Darkbound

Michaelbrent Collings

Amazon Digital Services

ASIN: B00B6NY4SY, March 2013, $3.99, eBook 

Reviewed by Michael R. Collings

One of the first “great” books I remember being assigned to read in school—somewhere around fifty years ago—was Thornton Wilder’s 1928 Pulitzer Prize-winning novel The Bridge of San Luis Rey. As a sophomore in high school, I was probably too young to appreciate the many subtleties and nuances of the novel, but I can recall vivid and extended discussions among the students (we were all in accelerated/Honors English, all had top GPAs, and all had vastly inflated conceptions of our own intellectual depth and awareness) about the novel’s basic themes: Fate versus chance, meaning versus meaninglessness, cosmic justice versus cosmic indifference. And, of course, we knew that we, perhaps alone of all mortals, had unraveled and resolved the ambiguities of the story.

I recall the discussions, yes…but not much about the novel. As I noted, it was probably too sophisticated for us, and we were too assured of ourselves to allow any questioning of what was and was not important in the book. As a result, I have probably only thought of Bridge a handful of times during the intervening half century, usually as a result of a chance reference in a book or television show. I certainly don’t brood about it or look for allusions to it in ever book I read.

So it was with a bit of surprise that, a couple of chapters into Michaelbrent’s recent horror novel, Darkbound, I found myself wondering— à la those long-past discussions—about the same issues. Six people waiting in a subway station; six people board the end car and take their positions scattered through it; six people begin to experience things inexplicable, uncanny, and ultimately horrifying.

Why these six people? Was there any common thread(s) to unite them, to justify the terrors they were facing? If there was, what was it? and if there wasn’t, where was the sense of order, of control, of meaning in Darkbound?

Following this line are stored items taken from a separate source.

VP2O7 (P-1) by r²SCAN+U => enthalpy of formation -2.46 eV/atom
Y4ZnC2Bi (P-6m2) by r²SCAN => enthalpy of formation -0.53 eV/atom
Ba2Pd4Sn3As (P-4m2) by r²SCAN => enthalpy of formation -0.75 eV/atom
Nb5WMo6 (Immm) by r²SCAN => enthalpy of formation -0.12 eV/atom
AgCu5F12 (P-1) by r²SCAN => enthalpy of formation -1.74 eV/atom
Na2DyTmSe4 (P2/m) by r²SCAN+rVV10 => enthalpy of formation -1.99 eV/atom
Mg4ZrRh5 (P4/mmm) by r²SCAN => enthalpy of formation -0.61 eV/atom
C12H7N3OS (Cc) by r²SCAN+rVV10 => enthalpy of formation 0.04 eV/atom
r²SCAN run on Mg3Y3RhSi2 (space group #189) finished: density of states within about 0.2 eV of the Fermi energy = 0.459 states/eV per atom
GGA-PBEsol run on SrLaAuS3 (space group #63) finished: volume per atom = 24 A^3/atom
PET-OMat-S (machine-learned potential) run on Si4Ge3Sn (space group #160) finished: frequency of the lowest Γ-point optical mode (negative values denote imaginary frequencies) = 43.95 1/cm
GGA-PBEsol run on V2S3 (space group R-3c), at 4 GPa finished: density of states within about 0.2 eV of the Fermi energy = 0.433 states/eV per atom
N12 run on CsK2Br3 (space group #164) finished: elastic tensor component C13 = 9.09 GPa, elastic tensor component C33 = 18.84 GPa, elastic tensor component C44 = 9.39 GPa, νH = 0.266, polycrystalline P-wave velocity = 2.606 km/s, polycrystalline transverse sound velocity = 1.471 km/s
GGA-PBEsol run on K4H4TeSSe2 (space group #8) finished: frequency of the lowest Γ-point optical mode (negative values denote imaginary frequencies) = 30.91 1/cm, mean electronic dielectric constant ε∞ = 3.380, mean long-wavelength refractive index = 1.839
PET-OMat-S+D3(BJ) (machine-learned potential) run on W3MoS2Se6 (space group P3m1) (remark: without LO-TO splitting) finished: ω_max(Γ) = 418 1/cm
PET-OMat-S (machine-learned potential) run on BaCu3O4 (space group #65), +1% biaxial strain in the (010) plane finished: volume per atom = 16 A^3/atom [lab value: unstrained BaCu3O4 (Cmmm): volume = 14.97 Å³/atom (diffraction)]
LDA run on ZrGeO4 (space group I41/amd) (remark: doubtful: it includes the strain energy of another functional's geometry) finished: formation energy = -3.0 eV per atom
GW (G0W0@PBEsol) run on Li4BaP2 (space group #166), on the lattice of Li4BaAs2 finished: theoretical minimum direct band gap = 2.025 eV
GGA-PBEsol run on AuCu2PSe4 (space group #121) finished: formation energy = -0.1 eV per atom
GGA-PBEsol run on MgBe2Zn2Te5 (space group #160) finished: formation energy = -0.4 eV per atom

Computed values

PET-OMat-S (machine-learned potential) gives a sodium-for-molybdenum substitution in A15 Mo₃Si (Pm3̄n) (on 1 of 24 sublattice sites) an energy of substitution of 3.7 eV.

A few chapters later, and the questions shifted. One character—clearly the most despicable and degraded of the six—dies (or perhaps doesn’t) in ways almost too awful to be imagined (but Michaelbrent succeeds in imagining them and making them gruesomely visual for readers, extending the description—quite justly, as it turns out—over a number of pages).

As one, the survivors become desperate to leave the end car and, after great pain and not a little bloodletting, they succeed. Then, when another of their number falls victim to an excruciating, bloody, and wholly unnerving attack, the survivors again seek sanctuary in the next car.

And the next.

And the next.

And echoes of The Bridge of San Luis Rey give way to hints of Poe’s magnificent parable, “The Masque of the Red Death.” Room by room, subway car by subway car, the characters move through a staged sequence of terrors—from the First Stop posted on a wall map to the Last Stop, which  might mean redemption for the survivors…or utter damnation. There is no superficial, obvious connection to the Poe story—no vague awareness of color symbolism attached to the rooms, no ambiguous feeling of pseudo-oriental pageantry—but the sense of progression toward something final, something unanticipated permeates the middle portions of Darkbound. What waits in the final car? and who will live long enough to see it?

And then, my underlying concerns again shifted. Midway through Darkbound, Michaelbrent initiates a series of transformations/revelations that force us to review everything that has thus happened, to rethink our conclusions about the six passengers. Some of those assumptions alter only marginally; the first victim remains despicable and degraded, but inexorably, we understand that what happened to him—however horrible—was both fair and just.

From that point, characters undergo similar transformations and revelations, defining not who they seem to be but who they actually are.  Is there justice in an unjust world? evolves into more fundamental questions: Is there a world beyond this? and if so, does it—can it—interact with this one?

And we become aware that the transformations/revelations of a film such as Sixth Sense are also at work in Darkbound. Beneath, and through, and all around the horrors—and there are many—are unimaginable levels of meaning and existence. This understanding should come as no surprise in a novel that begins, “Jim’s first indicator that he should have waited for the next subway was the skull driving the train”; but Michaelbrent nonetheless handles transmutations of setting, time, and character adroitly and effectively.

So what does Darkbound offer readers:

One part The Bridge of San Luis Rey, with its underlying questions about the essence of life and death;

One part “The Masque of the Red Death,” with its sense of inevitability and horrendous fatalism;

One part The Sixth Sense, with its evocation of things normally unseen and unseeable;

One part startling imagination that goes places most of us would never even approach in our worst nightmares;

And one part solid, crisp writing, focused on storytelling, promising much and delivering much.

Blend thoroughly…and you have Darkbound.

 

_____

 

Michaelbrent Collings is my elder son, a #1 bestselling novelist and screenwriter, and the author of numerous bestsellers, including Darkbound, Apparition, The Haunted, The Loon, Rising Fears, and the bestselling YA fantasy series The Billy Saga, beginning with Billy: Messenger of Powers. I have published almost 450 reviews ranging across a dozen genres, as well as several bestselling novels of my own, so I hope no one will consider the preceding as nepotistic.